**Page text**
####
Tuesday, July 28, 2009

Update

in a previous blog i wrote about a situation with someone that struggles with some mental/emotional challenges. i was very aware of my lack of patience but also of how difficult it is to hold up boundaries...especially when you know that healthy boundaries can cause pain to a boundary-less person.

well, in the time since that blog it's been quite interesting. some positives for sure, but i've been having to practice patience...not an easy thing for me. i'm assuming that the maintenance of good boundaries will be tested, which will be a difficult thing. however, when i think about it, the pain of having to bump into a boundary is momentary compared to the pain that's allowed to oppress a sad soul. in reality, having no boundaries only adds to that deeper pain, and i'm not ok with standing by while that happens. so i have to keep chosing to be the "bad guy of boundaries" rather than a co-dependent contributor to more illness.

the major obstacle???...which is not unique to a mental illness...how much someone needs a lie to be true. the degree to which we need that lie to be true is reflected in how much we are willing to take any and all situations and interpret them in a way that validates that lie. in other words, we'll take any situation and make it somehow say that our lie is true. once we decide that someone has validated our lie, we feel incredible permission to hate, gossip, throw fits...it can go on and on and on...

example: if i need to believe the lie that 'i'm worth rejecting', i'll take even a glance from a complete stranger as proof that "yep! they are rejecting me". i will then spiral into whatever behaviors and thoughts work to comfort myself.

the bummer is...no one can trump that lie until the individual is willing to consider that it might NOT be true... it's our disagreement with it that begins our journey to freedom...and that's a terribly difficult thing to do. misery at least feels familiar...and familiar feels safe sometimes. i definitely know this to be true in my own life.

compound that lie business, though, with the affliction of chemical imbalances or anything else contributing to a mental illness and it becomes almost impossible to rise up in someone's life and say "that lie is NOT true!!".

frustrating...enter my patience problem. hehe.
####
**Your assignment**
According to the blog post about boundaries, what does the writer name as the major obstacle?

**Data excerpts**
####
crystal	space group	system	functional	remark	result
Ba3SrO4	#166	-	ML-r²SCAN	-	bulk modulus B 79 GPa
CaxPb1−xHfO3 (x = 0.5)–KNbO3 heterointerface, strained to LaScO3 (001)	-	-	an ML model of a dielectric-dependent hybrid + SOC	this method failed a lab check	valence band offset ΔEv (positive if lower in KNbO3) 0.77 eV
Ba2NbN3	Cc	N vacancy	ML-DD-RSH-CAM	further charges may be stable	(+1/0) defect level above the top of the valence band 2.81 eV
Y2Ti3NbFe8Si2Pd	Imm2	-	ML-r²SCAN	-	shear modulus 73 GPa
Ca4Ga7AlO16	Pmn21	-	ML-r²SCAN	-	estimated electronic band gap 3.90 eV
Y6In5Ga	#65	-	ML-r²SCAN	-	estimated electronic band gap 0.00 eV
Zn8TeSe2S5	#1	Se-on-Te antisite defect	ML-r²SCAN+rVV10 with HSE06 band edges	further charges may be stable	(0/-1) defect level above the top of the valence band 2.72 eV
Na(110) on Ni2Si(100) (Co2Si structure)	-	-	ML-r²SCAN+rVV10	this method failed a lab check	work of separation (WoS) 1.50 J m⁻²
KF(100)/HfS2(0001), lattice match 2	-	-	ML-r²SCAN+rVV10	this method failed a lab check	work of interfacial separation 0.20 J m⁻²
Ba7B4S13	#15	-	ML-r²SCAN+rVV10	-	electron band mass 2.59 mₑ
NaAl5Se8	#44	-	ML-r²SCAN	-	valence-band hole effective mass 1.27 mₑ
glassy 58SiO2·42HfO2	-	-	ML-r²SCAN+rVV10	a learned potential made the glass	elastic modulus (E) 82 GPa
####
**Reply to the task**
How much someone needs a lie to be true.